• What you are asked to do:
Please list each condition that the weather-forecasting discussion below gives as the reason haboobs have to be forecast.

START Document excerpt

Give me a break...have confidence in your abilities to do your job. That is why so many forecasters get bad reputations. Any good forecaster should be able to accurately predict the weather correctly for one given location 29 out of 30 days in a month. Yes there are times when the weather throws you for a loop and the unexpected occurs but in reality how often does that really happen? Not as often as you think.
How is it lying if you are right? TV forecasters make me sick. All they tend to do is leave their viewers confused. They just want to know will it rain or not. How hard is it to say yes we will see rain in so and so county today between 2-4PM? 90% chance? really? if you say 90 why not 100?
considering your handle, its hard to take you seriously LOL
Why because I have forecasted desert weather for quite a long time? When you have thunderstorms with cloud bases of six thousand feet, flat land and no friction, amazing outflows, that you have to forecast haboobs. Watching a haboob is one of the coolest weather features I have ever seen. It is amazing going from clear visibility to zero in under a minute. So yes make fun of my handle because I enjoy a classic Haboob event.
AOI
AOI
Not saying your wrong but unless you have a direct phone line to the almighty or Mother Nature I find it hard for a person to say that personally. If your right that is great news no activity is good to me.
yea people dont like being bold, I understand. They want to CYA themselves. But really if you look at the long wave pattern and they way it is setup, where is a real shot for something to form in the next few weeks? You need a sig change in the pattern for things to become favorable but when they do watch out because the storm will be a beast. Everything will be ripe.
you forecasted desert weather?
Wow thats hard lol, "Its going to be dry again for the 185th straight day. However tomorrow things will change, a cloud will appear in the sky and the city has decided to throw a parade in its honor." LOL
at 2 pm today it rained for 15 minutes, a mile down the street they didn't see a drop, our chance of rain today was 20%, you're an idiot if you're saying a good meteorologist could have told me we had a 100% chance of rain at my location at 2 pm a day, or even an hour before it happened.

END Document excerpt
START Extracted data

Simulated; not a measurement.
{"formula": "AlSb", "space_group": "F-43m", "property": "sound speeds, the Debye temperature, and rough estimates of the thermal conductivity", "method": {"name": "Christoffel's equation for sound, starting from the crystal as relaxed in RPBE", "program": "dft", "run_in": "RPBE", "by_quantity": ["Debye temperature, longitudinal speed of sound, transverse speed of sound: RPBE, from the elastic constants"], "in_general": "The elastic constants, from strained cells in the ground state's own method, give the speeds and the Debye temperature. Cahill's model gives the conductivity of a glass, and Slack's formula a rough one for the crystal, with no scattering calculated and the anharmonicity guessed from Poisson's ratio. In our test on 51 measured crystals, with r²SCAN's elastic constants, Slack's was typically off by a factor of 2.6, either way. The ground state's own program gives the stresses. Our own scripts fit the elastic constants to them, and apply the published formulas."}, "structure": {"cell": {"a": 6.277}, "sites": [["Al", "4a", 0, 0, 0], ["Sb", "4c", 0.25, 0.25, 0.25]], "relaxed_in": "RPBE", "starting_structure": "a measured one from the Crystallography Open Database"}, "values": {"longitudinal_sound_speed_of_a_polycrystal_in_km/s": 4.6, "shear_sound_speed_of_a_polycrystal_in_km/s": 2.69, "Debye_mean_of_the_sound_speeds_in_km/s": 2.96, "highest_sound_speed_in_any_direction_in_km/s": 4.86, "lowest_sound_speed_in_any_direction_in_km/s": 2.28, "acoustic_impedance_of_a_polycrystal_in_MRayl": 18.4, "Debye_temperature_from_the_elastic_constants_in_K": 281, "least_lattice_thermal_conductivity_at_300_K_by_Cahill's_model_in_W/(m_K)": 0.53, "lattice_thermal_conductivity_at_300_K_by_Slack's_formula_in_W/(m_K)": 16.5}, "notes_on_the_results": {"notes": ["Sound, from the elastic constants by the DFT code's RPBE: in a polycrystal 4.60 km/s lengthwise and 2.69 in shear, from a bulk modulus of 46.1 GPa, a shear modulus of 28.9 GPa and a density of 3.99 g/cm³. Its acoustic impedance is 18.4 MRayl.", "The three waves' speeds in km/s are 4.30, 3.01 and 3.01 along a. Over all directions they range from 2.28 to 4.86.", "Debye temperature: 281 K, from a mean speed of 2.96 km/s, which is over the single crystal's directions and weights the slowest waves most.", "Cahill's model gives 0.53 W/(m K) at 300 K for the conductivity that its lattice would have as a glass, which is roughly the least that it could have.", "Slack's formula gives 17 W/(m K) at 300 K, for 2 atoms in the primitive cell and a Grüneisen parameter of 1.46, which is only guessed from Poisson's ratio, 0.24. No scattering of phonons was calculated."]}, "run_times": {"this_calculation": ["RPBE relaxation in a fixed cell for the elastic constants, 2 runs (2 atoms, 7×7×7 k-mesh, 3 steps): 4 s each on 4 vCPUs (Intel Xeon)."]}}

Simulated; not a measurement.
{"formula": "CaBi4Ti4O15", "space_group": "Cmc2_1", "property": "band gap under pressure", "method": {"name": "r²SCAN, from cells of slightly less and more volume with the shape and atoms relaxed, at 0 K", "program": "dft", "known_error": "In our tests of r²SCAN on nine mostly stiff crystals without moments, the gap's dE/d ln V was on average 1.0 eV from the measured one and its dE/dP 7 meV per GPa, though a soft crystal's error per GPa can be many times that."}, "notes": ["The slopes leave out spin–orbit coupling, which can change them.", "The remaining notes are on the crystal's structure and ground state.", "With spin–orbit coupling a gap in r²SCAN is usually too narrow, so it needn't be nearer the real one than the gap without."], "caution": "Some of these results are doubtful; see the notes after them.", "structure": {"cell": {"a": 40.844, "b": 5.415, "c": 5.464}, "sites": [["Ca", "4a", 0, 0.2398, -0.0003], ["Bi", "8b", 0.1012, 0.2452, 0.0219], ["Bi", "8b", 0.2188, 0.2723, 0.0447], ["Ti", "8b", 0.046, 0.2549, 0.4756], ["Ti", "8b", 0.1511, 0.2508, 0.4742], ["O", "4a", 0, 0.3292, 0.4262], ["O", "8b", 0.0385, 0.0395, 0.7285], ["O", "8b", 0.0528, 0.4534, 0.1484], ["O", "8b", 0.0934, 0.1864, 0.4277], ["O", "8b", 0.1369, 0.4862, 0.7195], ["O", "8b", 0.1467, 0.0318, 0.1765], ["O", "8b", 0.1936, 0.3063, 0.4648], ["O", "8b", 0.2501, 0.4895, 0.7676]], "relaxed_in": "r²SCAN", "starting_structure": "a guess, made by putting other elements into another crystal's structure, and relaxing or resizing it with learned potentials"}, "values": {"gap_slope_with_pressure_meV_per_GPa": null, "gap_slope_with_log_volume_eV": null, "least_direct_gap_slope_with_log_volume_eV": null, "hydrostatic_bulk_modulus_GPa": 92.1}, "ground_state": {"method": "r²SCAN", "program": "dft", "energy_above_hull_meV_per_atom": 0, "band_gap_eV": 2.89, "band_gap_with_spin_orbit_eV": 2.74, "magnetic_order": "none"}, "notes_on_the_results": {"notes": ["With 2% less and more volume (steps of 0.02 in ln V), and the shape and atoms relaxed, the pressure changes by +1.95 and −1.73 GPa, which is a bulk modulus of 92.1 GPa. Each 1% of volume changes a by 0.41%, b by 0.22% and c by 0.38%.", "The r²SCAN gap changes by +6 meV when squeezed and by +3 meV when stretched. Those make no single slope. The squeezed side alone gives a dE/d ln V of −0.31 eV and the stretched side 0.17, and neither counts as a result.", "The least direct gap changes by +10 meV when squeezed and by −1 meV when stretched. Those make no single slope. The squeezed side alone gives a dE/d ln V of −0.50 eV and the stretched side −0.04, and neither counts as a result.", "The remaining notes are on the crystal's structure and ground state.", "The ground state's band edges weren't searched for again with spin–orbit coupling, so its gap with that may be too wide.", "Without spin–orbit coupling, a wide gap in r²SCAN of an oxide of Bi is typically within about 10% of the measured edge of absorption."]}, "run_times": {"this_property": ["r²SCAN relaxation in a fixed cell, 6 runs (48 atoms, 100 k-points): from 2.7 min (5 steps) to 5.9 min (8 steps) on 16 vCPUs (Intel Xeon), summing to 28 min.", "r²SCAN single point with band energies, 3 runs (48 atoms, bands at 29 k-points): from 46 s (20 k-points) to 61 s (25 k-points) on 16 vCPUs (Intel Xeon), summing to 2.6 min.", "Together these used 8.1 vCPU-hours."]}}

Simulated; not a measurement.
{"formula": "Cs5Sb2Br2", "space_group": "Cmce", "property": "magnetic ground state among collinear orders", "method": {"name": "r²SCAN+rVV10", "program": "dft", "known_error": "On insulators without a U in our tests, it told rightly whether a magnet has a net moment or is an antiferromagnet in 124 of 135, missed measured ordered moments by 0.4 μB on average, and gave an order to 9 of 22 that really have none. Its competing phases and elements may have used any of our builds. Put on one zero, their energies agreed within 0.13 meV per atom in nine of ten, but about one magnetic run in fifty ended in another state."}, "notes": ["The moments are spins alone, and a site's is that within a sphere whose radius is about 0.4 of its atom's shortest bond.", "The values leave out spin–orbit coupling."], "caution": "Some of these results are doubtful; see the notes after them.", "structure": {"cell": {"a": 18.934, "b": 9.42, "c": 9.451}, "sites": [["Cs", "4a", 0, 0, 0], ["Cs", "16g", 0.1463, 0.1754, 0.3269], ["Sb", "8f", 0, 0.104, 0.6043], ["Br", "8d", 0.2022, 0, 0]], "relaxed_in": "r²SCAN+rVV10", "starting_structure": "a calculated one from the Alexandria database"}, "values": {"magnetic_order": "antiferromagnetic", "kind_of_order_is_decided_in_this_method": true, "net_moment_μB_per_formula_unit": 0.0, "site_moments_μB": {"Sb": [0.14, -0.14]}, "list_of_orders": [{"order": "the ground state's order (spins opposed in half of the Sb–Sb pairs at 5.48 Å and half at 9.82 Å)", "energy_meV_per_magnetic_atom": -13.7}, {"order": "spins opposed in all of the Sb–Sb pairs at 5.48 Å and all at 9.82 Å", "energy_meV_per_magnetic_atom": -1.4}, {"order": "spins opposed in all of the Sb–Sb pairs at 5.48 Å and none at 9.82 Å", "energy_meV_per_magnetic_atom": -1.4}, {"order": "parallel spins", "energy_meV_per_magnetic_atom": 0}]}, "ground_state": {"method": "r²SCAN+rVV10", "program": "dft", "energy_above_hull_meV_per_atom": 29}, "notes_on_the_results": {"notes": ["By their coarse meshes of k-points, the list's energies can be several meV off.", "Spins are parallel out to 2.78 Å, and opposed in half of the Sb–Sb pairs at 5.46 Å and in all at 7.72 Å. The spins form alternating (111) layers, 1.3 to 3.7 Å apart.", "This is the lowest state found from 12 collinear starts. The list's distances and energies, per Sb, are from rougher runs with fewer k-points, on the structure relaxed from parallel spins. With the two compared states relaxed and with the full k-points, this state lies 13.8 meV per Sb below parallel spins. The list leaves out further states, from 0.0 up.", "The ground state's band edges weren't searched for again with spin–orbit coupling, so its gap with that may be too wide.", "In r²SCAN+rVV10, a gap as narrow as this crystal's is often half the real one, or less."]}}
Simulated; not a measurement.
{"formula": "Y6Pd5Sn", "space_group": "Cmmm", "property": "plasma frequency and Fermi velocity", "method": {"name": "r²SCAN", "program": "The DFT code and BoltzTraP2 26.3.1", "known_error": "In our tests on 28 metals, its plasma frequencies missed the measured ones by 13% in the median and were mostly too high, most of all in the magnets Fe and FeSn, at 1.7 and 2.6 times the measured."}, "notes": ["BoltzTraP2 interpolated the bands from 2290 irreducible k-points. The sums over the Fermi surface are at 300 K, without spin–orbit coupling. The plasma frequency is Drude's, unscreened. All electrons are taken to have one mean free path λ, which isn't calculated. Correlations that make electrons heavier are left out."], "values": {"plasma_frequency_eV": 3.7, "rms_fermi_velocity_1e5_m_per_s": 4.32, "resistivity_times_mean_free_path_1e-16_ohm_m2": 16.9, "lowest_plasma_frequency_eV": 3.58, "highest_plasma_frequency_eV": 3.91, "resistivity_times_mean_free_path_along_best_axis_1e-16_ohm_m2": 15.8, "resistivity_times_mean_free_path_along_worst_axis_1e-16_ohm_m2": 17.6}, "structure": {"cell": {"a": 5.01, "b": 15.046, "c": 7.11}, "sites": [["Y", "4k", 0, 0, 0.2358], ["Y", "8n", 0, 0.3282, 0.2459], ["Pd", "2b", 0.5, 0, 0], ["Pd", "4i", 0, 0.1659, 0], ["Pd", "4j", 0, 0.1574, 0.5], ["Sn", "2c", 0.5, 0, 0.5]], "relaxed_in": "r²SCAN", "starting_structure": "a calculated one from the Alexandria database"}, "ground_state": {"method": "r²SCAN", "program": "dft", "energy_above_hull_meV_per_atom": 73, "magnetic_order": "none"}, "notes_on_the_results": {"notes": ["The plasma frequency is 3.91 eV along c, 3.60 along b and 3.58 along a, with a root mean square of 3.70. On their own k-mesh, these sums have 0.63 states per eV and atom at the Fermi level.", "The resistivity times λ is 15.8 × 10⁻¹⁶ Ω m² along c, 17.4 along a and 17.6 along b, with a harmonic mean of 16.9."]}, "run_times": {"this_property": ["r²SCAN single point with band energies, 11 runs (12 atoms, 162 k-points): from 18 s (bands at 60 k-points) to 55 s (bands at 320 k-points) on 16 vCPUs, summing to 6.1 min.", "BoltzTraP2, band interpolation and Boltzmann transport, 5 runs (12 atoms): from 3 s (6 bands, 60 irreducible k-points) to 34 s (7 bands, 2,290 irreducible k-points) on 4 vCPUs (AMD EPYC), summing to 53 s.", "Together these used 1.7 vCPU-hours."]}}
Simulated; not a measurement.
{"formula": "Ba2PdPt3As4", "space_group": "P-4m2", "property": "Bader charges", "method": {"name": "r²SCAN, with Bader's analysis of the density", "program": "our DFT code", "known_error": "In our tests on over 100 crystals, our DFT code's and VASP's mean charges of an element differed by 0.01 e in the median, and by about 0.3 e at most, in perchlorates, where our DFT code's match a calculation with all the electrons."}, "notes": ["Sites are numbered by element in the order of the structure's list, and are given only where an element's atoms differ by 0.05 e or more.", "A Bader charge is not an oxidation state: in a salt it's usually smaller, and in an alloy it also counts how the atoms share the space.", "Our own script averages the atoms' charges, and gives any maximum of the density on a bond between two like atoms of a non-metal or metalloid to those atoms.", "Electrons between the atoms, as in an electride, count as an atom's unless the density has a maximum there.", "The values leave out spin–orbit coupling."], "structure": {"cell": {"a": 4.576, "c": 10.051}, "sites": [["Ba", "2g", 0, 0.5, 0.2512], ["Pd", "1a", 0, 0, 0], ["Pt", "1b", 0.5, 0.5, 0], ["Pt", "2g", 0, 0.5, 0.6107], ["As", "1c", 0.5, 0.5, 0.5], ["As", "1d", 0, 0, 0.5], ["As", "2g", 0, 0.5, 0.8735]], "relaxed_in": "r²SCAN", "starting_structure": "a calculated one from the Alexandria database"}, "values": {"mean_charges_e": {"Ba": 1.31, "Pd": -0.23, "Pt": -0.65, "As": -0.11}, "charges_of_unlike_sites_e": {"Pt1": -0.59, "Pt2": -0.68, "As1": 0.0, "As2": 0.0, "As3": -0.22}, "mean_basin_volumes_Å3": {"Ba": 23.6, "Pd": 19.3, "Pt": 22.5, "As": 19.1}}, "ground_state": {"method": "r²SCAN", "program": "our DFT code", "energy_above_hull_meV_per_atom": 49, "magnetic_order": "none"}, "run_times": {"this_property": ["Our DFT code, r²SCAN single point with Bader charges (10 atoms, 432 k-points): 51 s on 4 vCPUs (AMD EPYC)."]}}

END Extracted data

• Response to the task:
- thunderstorms with cloud bases of six thousand feet
- flat land
- no friction
- amazing outflows